Connection managers (connections.py line 93): A class-level connection_managers = {} dict mutated at runtime, with no cleanup between test runs.
Relation state (relation.py lines 44-45): _schemas_enabled and _identifier_prefix are ClassVar attributes mutated at connection time, meaning all relation instances across all threads share the same value.

This adapter uses proper instance-based encapsulation: FabricTokenProvider (per-scope token caching), FabricApiClient (singleton with thread-safe session lock), and no module-level mutable state.

atexit handler for session cleanup¶

The upstream registers atexit handlers at module import time (in both singleton_livy.py and concurrent_livy.py) to delete Livy sessions and HC sessions on process exit. This is fragile: atexit handlers run in undefined order, logging/network may already be torn down, and merely importing the module registers the handler even if no session was created. The HC implementation adds a second atexit handler with a global _active_sessions set, compounding the global mutable state problem.

This adapter manages session lifecycle through dbt's normal connection manager close() path.

Exception swallowing¶

Both LivySession.__exit__ and LivyCursor.__exit__ return True (livysession.py lines 489-495, 855-859), which suppresses all exceptions — including database errors, timeouts, and KeyboardInterrupt — inside any with block using these objects.

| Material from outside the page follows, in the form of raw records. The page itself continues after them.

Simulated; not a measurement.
{"formula": "CaCrP2O7", "space_group": "P-1", "property": "band gap", "method": {"name": "HSE06, without phonons or spin–orbit coupling", "program": "dft", "known_error": "In our tests on 44 magnetic insulators of 3d metals, HSE06 missed the measured gap, mostly an edge of absorption, by 0.7 eV on average, and was usually too wide."}, "notes": ["Whether the gap is direct is judged in the zone of the magnetic cell, which is twice as large as the crystal's primitive cell and folds its bands.", "Excitations within a partly filled d shell can absorb light far below this gap.", "The remaining notes are on the crystal's structure and ground state.", "r²SCAN+U can choose the wrong magnetic order, or give one to a crystal that really has none."], "values": {"band_gap_eV": 4.67, "gap_type": "direct", "least_direct_gap_eV": 4.67, "sizes_of_the_largest_moments_within_atomic_spheres_μB": {"Cr": 3.12}}, "structure": {"cell": {"a": 5.913, "b": 6.526, "c": 7.538, "alpha": 81.3, "beta": 87.25, "gamma": 69.09}, "sites": [["Ca", "2i", 0.1953, 0.3244, 0.3355], ["Cr", "2i", 0.216, 0.8787, 0.8302], ["P", "2i", 0.2677, 0.7851, 0.3949], ["P", "2i", 0.3385, 0.3407, 0.8795], ["O", "2i", 0.114, 0.0084, 0.2898], ["O", "2i", 0.1228, 0.641, 0.4631], ["O", "2i", 0.1597, 0.5794, 0.8583], ["O", "2i", 0.2335, 0.1851, 0.8172], ["O", "2i", 0.4383, 0.647, 0.2475], ["O", "2i", 0.4181, 0.8176, 0.5365], ["O", "2i", 0.4424, 0.2676, 0.0703]], "relaxed_in": "r²SCAN+U (U = 1 eV on Cr)", "starting_structure": "a calculated one from the Alexandria database"}, "ground_state": {"method": "r²SCAN+U", "program": "dft", "energy_above_hull_meV_per_atom": 15, "band_gap_eV": 2.88, "magnetic_order": "antiferromagnetic"}, "run_times": {"this_property": ["HSE06 single point with band energies (44 atoms, 18 k-points, bands at 7 k-points, spin-polarised): 2.2 min on 32 vCPUs (Intel Xeon)."]}}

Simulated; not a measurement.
{"formula": "Sc12NiIn3", "space_group": "P4/mmm", "property": "a calculation that gave no result", "of": {"calculation": "magnetocrystalline anisotropy", "settings": {"functional": "r2SCAN", "self-consistent": false}}, "method": {"name": "magnetocrystalline anisotropy, for the crystal as relaxed in r²SCAN", "program": "dft"}, "notes": ["The remaining notes are on the crystal's structure and ground state.", "r²SCAN can give a metal moments that are too large, or that the real one lacks, and can choose the wrong order."], "caution": "The crystal's structure or ground state is in some doubt; see the notes after the results.", "structure": {"cell": {"a": 4.518, "c": 17.436}, "sites": [["Sc", "1a", 0, 0, 0], ["Sc", "1b", 0, 0, 0.5], ["Sc", "2g", 0, 0, 0.2396], ["Sc", "4i", 0, 0.5, 0.1084], ["Sc", "4i", 0, 0.5, 0.3701], ["Ni", "1c", 0.5, 0.5, 0], ["In", "1d", 0.5, 0.5, 0.5], ["In", "2h", 0.5, 0.5, 0.2404]], "relaxed_in": "r²SCAN", "starting_structure": "a calculated one from the Alexandria database"}, "ground_state": {"method": "r²SCAN", "program": "dft", "energy_above_hull_meV_per_atom": 85, "magnetic_order": "ferromagnetic", "kind_of_order_is_decided_in_this_method": false}, "notes_on_the_results": {"notes": ["The anisotropy is not settled, since the spins' response to spin–orbit coupling could not be solved.", "The remaining notes are on the crystal's structure and ground state.", "The magnetic order is undecided, since the lowest states are too close to rank with confidence."]}, "run_times": {"this_calculation": ["r²SCAN single point with force-theorem magnetic anisotropy, stopped by an error (16 atoms, 128 k-points, spin-polarised): 1.7 min on 16 vCPUs (Intel Xeon)."]}}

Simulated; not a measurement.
{"formula": "MnAu2F8", "space_group": "P2_1/c", "property": "band gap", "method": {"name": "HSE06, without phonons or spin–orbit coupling, but for the values that name the coupling", "program": "dft", "known_error": "We have no test on such magnets, and in our tests on 44 magnetic insulators of 3d metals HSE06 missed the measured gap by 0.7 eV on average."}, "notes": ["Whether the gap is direct is judged in the zone of the magnetic cell, which is twice as large as the crystal's primitive cell and folds its bands.", "Excitations within a partly filled d shell can absorb light far below this gap.", "That is with the moments along c, and is only an estimate, since a magnet's band edges may be other states in the two methods.", "The remaining notes are on the crystal's structure and ground state.", "r²SCAN+U can choose the wrong magnetic order, or give one to a crystal that really has none."], "structure": {"cell": {"a": 5.644, "b": 5.527, "c": 11.07, "beta": 110.07}, "sites": [["Mn", "2a", 0, 0, 0], ["Au", "4e", 0.3681, 0.2008, 0.3358], ["F", "4e", 0.0715, 0.1012, 0.1928], ["F", "4e", 0.1732, 0.2004, 0.4524], ["F", "4e", 0.3325, 0.6963, 0.5238], ["F", "4e", 0.4417, 0.6974, 0.2777]], "relaxed_in": "r²SCAN+U (U = 1.7 eV on Mn)", "starting_structure": "a guess, made by putting other elements into another crystal's structure, and relaxing or resizing it with learned potentials"}, "values": {"band_gap_eV": 2.64, "gap_type": "direct", "least_direct_gap_eV": 2.64, "band_gap_with_spin_orbit_eV": 2.69, "sizes_of_the_largest_moments_within_atomic_spheres_μB": {"Mn": 4.22}}, "ground_state": {"method": "r²SCAN+U", "program": "dft", "energy_above_hull_meV_per_atom": 14, "band_gap_eV": 1.51, "band_gap_with_spin_orbit_eV": 1.56, "magnetic_order": "antiferromagnetic"}, "notes_on_the_results": {"notes": ["The gap with spin–orbit coupling is HSE06's, plus the 0.05 eV that the coupling adds to the gap in r²SCAN+U on this structure."]}, "run_times": {"this_property": ["HSE06 single point with band energies (44 atoms, 12 k-points, bands at 8 k-points, spin-polarised): 2.0 min on 32 vCPUs (AMD EPYC)."]}}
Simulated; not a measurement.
{"formula": "Ti2Sn", "space_group": "Pnma", "property": "orbital make-up of the electronic states", "method": {"name": "r²SCAN, with Löwdin's projections of the states", "program": "our DFT code", "known_error": "In our tests on 61 crystals, our DFT code and VASP agreed within 0.05 eV on a centre and 1 point on a share nine times in ten, but another choice of orbitals often changes a share by 10 to 60% of itself, and typically moves a centre by 0.1 eV, or by 0.3 for an early metal's d and 0.7 for a metal's p."}, "notes": ["Our DFT code projects the states on free atoms' orbitals, made orthogonal by Löwdin's method, and our own script averages over energy, so counts and shares are approximate.", "A shell's centre is the mean energy of the middle 80% of its filled states, over all its element's atoms, and its marks are the means around their 10% and 90% points. Its count includes its share of the bonds, so a formally empty shell has one too.", "Energies are from the Fermi level, and states are counted down to −17 eV. A shell may have gaps between its marks, so its centre is a mean and needn't be a level. Weight in a distant band can pull a mark far out, and the centre too.", "Densities of states are of both spins, and are converged to about 5%, except beside narrow peaks and in dips. Those at the Fermi level are averaged over about 0.1 eV, so beside a steep edge they take in its tail.", "The rest of the states lies in shells that aren't named, such as most elements' outer s, or in no orbital, as between the atoms. Most metals' empty p shells aren't projected on, so their neighbours' counts and shares take in part of that weight.", "These states are calculated without spin–orbit coupling, which would split Sn 5p.", "The remaining notes are on the crystal's structure and ground state.", "r²SCAN can give a metal moments that are too large, or that the real one lacks, and can choose the wrong order."], "caution": "The crystal's structure or ground state is in some doubt; see the notes after the results.", "structure": {"cell": {"a": 5.614, "b": 4.556, "c": 8.664}, "sites": [["Ti", "4c", 0.1256, 0.25, 0.1968], ["Ti", "4c", 0.1508, 0.25, 0.5325], ["Sn", "4c", 0.1696, 0.25, 0.8644]], "relaxed_in": "r²SCAN", "starting_structure": "a calculated one from the Alexandria database"}, "values": {"filled_shells": {"Ti 3d": {"electrons_per_atom": 3.0, "centre_eV": -1.34, "lower_mark_eV": -3.8, "upper_mark_eV": -0.3}, "Sn 5s": {"electrons_per_atom": 1.4, "centre_eV": -8.11, "lower_mark_eV": -9.5, "upper_mark_eV": -4.9}, "Sn 5p": {"electrons_per_atom": 3.2, "centre_eV": -3.04, "lower_mark_eV": -5.3, "upper_mark_eV": -1.2}}, "states_at_the_fermi_level_per_eV_per_atom": 0.55, "mean_states_per_eV_per_atom_in_ranges_from_the_fermi_level": {"−1.5 to 0 eV": 1.03, "−0.3 to 0 eV": 0.67, "0 to 0.3 eV": 0.76, "0 to 1.5 eV": 0.96}, "shares_at_the_fermi_level_percent": {"Ti 3d": 88, "Sn 5p": 6, "the rest": 6}, "states_at_the_fermi_level_per_eV_per_atom_of_its_element": {"Ti 3d": 0.72, "Sn 5s": 0.007, "Sn 5p": 0.097}}, "ground_state": {"method": "r²SCAN", "program": "our DFT code", "energy_above_hull_meV_per_atom": 0, "magnetic_order": "antiferromagnetic", "kind_of_order_is_decided_in_this_method": false}, "notes_on_the_results": {"notes": ["Within 1.5 eV of the Fermi level the density of states, per eV and atom and averaged over about 0.1 eV, is highest (1.37) at −1.15 eV. It stays above half of that from −1.63 to −0.18 eV, which reaches beyond those 1.5 eV. Within 1.5 eV of the Fermi level it is lowest (0.44) at +0.50 eV.", "The remaining notes are on the crystal's structure and ground state.", "The magnetic order is undecided, since the lowest states are too close to rank with confidence."]}, "run_times": {"this_property": ["Our DFT code, r²SCAN single point with density of states (12 atoms, 224 k-points, 1,440-point k-mesh for the density of states, spin-polarised): 2.5 min on 16 vCPUs (AMD EPYC)."]}}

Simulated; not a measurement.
{"series": "A film of polar (Pca2₁) Hf₀.₅Zr₀.₅O₂ (001), 8 cation planes thick, at the polar bulk's lattice, between Ir(110) electrodes, polarised upwards, with one O vacancy", "what_changes": "the defect's depth, from the bottom", "about": "These values are gathered from the members' own records, and the series may have further members that aren't given here. A pair of members is compared in the methods that have both. The methods disagree on it if two put it in opposite orders, each by more than any stated margin, and it's otherwise too close to tell if one is within that margin. Signs are counted likewise. A percentage is null where the mean size is within the margin. Agreement between methods doesn't show that they're right.", "quantities": [{"quantity": "the energy to make the defect, in eV, against half of O₂", "methods_and_checks": ["Each is a shorted, periodic stack of one domain at 0 K, relaxed in r²SCAN+rVV10 in VASP from interfaces that the learned potential PET-MAD proposed. The other methods are single points on that structure. The electrodes are strained onto the film, by amounts and in cells that can differ between members. An alloy is one ordered arrangement. A defect can trade electrons with the electrodes, and a charged one is then a sheet of charge, which can cost more than a dilute one would. These energies have no measured values to be checked against. Faces of nearly the same energy can have very different barriers, and the search can miss a lower one. In 19 cases that were searched again, 17 ended within 0.04 J/m² and about 0.2 eV (11%) in their barriers. Two, on NbN and TaC, differed by 0.5 and 0.9 J/m², the first with a barrier 0.8 eV (24%) away. Between HfO₂, Hf₀.₅Zr₀.₅O₂ and ZrO₂ on one electrode, beyond the usual shift between those films, a fifth of the barriers differed by over 0.25 eV (13% of their mean), and the worst by 2 eV, which can reverse the change on switching. So such a difference may come from the face that was found, and not from the film or electrode."], "members": [{"member": "in the outermost layer at the bottom face", "note": "There is one in 79 Å², and the emptied site is -1.4 Å above the bottom cation plane.", "r²SCAN+rVV10": 3.41, "PBEsol": 3.16, "LDA": 3.61, "RPBE": 2.61}, {"member": "in the outermost layer at the top face", "note": "There is one in 79 Å², and the emptied site is 18.0 Å above the bottom cation plane. It has doubts on a change in the film itself.", "r²SCAN+rVV10": 3.74, "PBEsol": 3.44, "LDA": 3.86, "RPBE": 2.91}], "agreement": {"margin": 0.05, "all methods": {"on_each_member's_sign": {"agree": 2, "disagree": 0}, "on_each_pair's_order": {"agree": 1, "disagree": 0}}, "PBEsol against r²SCAN+rVV10": {"on_each_member's_sign": {"agree": 2, "disagree": 0}, "on_each_pair's_order": {"agree": 1, "disagree": 0}, "mean_difference": -0.275, "mean_absolute_difference_as_percent_of_the_mean_size": 7.7, "mean_absolute_difference_in_changes_between_members_as_percent_of_their_mean_size": 15.2}, "LDA against r²SCAN+rVV10": {"on_each_member's_sign": {"agree": 2, "disagree": 0}, "on_each_pair's_order": {"agree": 1, "disagree": 0}, "mean_difference": 0.16, "mean_absolute_difference_as_percent_of_the_mean_size": 4.5, "mean_absolute_difference_in_changes_between_members_as_percent_of_their_mean_size": 24.2}, "RPBE against r²SCAN+rVV10": {"on_each_member's_sign": {"agree": 2, "disagree": 0}, "on_each_pair's_order": {"agree": 1, "disagree": 0}, "mean_difference": -0.815, "mean_absolute_difference_as_percent_of_the_mean_size": 22.8, "mean_absolute_difference_in_changes_between_members_as_percent_of_their_mean_size": 9.1}}}]}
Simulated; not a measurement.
{"material": "P-1 Nb₂Se₉(001) on Fm-3m MgO(100)", "family": "junctions of semiconductors and insulators", "design": {"substrate": "MgO", "film": "Nb2Se9", "fit": 1}, "method": "Our DFT code. r²SCAN+rVV10 with PAW at 480 eV and a dipole correction, on two stoichiometric slabs that meet at one interface, in vacuum. A metal's slab is about 12 Å thick, and another's about 18 to 22 Å, or less in the densest crystals. The learned potential PET-MAD, with D3, thins the strained film, relaxes each slab's far face, and searches the placings of a few stored endings. It moves a magnetic metal, and some other magnets, only as a whole, and those thin as a usual metal does. For up to three pairs of endings, DFT then relaxes up to 6 Å on each side of the interface, with the rest of the film rigid, and the same atoms of each slab alone. The values are those of the pair with the highest work of separation less the cost of its two cuts, which is the potential's less what the bare slabs gain in DFT. Band edges are the unstrained bulk crystals' in HSE06, plus spin–orbit shifts from r²SCAN in VASP where an element is as heavy as Cu (in a magnet, only with Se, Br, Te or I). They are lined up by the atoms' potentials in each slab's middle, and followed to the interface along any field there. Where a metal's carriers enter r²SCAN's own bands, they are read just behind the relaxed atoms. The crystals were relaxed once beforehand in VASP's r²SCAN+rVV10, and PET-MAD ranked their faces.", "check_against_measurements": {"summary": "The valence offsets were compared with published measurements on 103 pairs, whatever face was measured, and the conduction offsets on 40, many of them derived from measured gaps. They were 0.91 and 0.93 eV off (root mean square). Half of the valence offsets were within 0.38 eV, but 19 missed by over 1 eV, and the worst by 3.9 eV. Sorted afterwards, those with a face that is said to be made neutral by a partly filled plane, or with a warning of a field, did no better than predicting no change, and those with a gap of over 6 eV were about 1.2 eV off. The work and the dipole are unchecked. About a fifth of the library was added after this comparison: most of its magnets, ordered alloys and semimetals, every crystal of over 24 atoms, and those with Pr, Nd or a noble gas.", "properties": {"valence offset": {"bar": "missed, with a mean error in a change of 0.92 eV, against a bar of 0.35 and 1.76 for predicting no change", "least_change_taken_as_resolved": "0.95 eV"}, "conduction offset": {"bar": "missed, with a mean error in a change of 0.70 eV, against a bar of 0.35 and 1.42 for predicting no change", "least_change_taken_as_resolved": "0.95 eV"}}}, "known_limit": "Our DFT code often warns that a k-mesh, which is shifted off Γ, lacks the crystal's symmetry. For 107 bulk crystals with that warning, the HSE06 gaps were within 0.1 eV of VASP's. Its effect on the slabs is untested.", "no_result": "In the learned potential PET-MAD the two crystals' atoms mix at once, so the search found no abrupt interface.", "run_times": ["HSE06 band edges of a bulk crystal in our DFT code (2 atoms): 4 s on 16 vCPUs (AMD EPYC).", "r²SCAN+rVV10 potentials and edges of a bulk crystal in our DFT code, 2 runs (2 to 22 atoms): 6 to 24 s each on 16 vCPUs (AMD EPYC, Intel Xeon).", "HSE06 band edges of a bulk crystal in our DFT code (22 atoms): 25 s on 60 vCPUs (AMD EPYC)."]}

Misleading security comment with actual regex bug¶

_getLivySQL() (livysession.py lines 980-988) contains alarming security comments ("repurcursions of code injection... arbritary Python code") about code that now just strips SQL block comments. The comment was left behind from a previous implementation. Additionally, re.sub(r"\s*/\*(.|\n)*?\*/\s*", "\n", sql, re.DOTALL) passes re.DOTALL (integer value 16) as the count parameter instead of as flags=re.DOTALL, meaning it limits replacements to 16 instead of enabling dotall mode.

Dead code and copy-paste artifacts¶

Thrift exception handling (connections.py lines 97-113): References thrift_resp.status.errorMessage, a pattern from Apache Thrift used by dbt-spark. This adapter uses Livy over HTTP, not Thrift — this code path is dead.
AWS logging (connections.py lines 39-46): Sets botocore and boto3 (AWS libraries) to DEBUG level at import time. These are leftovers from a Spark/Databricks ancestor.
Hardcoded 2028 timestamp (livysession.py lines 194-198): The int_tests auth path creates a token with expires_on = 1845972874 (a date in 2028), bypassing all token refresh logic.
Duplicated functions: _parse_retry_after is copied identically in both livysession.py and mlv_api.py, using the deprecated datetime.utcnow().
Dead parameter: get_headers() has a tokenPrint parameter that logs the full bearer token when True, but is never called with True.

Inconsistent style¶

The upstream mixes camelCase (tokenPrint, accessToken, _submitLivyCode, _getLivySQL) with snake_case throughout. Pre-3.9 typing aliases (Dict, List, Optional, Union) are used despite targeting Python 3.13.

Summary¶

This adapter deliberately targets schema-enabled Lakehouses, which is the default when creating new Lakehouses in the Fabric portal (schemas are enabled by default). This means some upstream features that only work without schemas (e.g., Spark SQL views) are not yet supported. Microsoft has announced that Spark SQL views are coming to schema-enabled Lakehouses, and this adapter will add support when they become available (#163).

This adapter takes a code-reuse approach (thin adapter on dbt-spark), while the upstream takes a self-contained approach (everything reimplemented). The fork's approach results in dramatically less code (749 LOC vs 4,387 LOC) with proper instance-based lifecycle management and no global mutable state.

The upstream has more Fabric-specific features (MLV REST API refresh, OneLake shortcuts, cross-workspace 4-part naming, local Livy mode), while this adapter offers broader dbt ecosystem integration (dbt-spark inheritance, Purview, capability declarations, shared T-SQL + Spark in one package) and significantly higher code quality.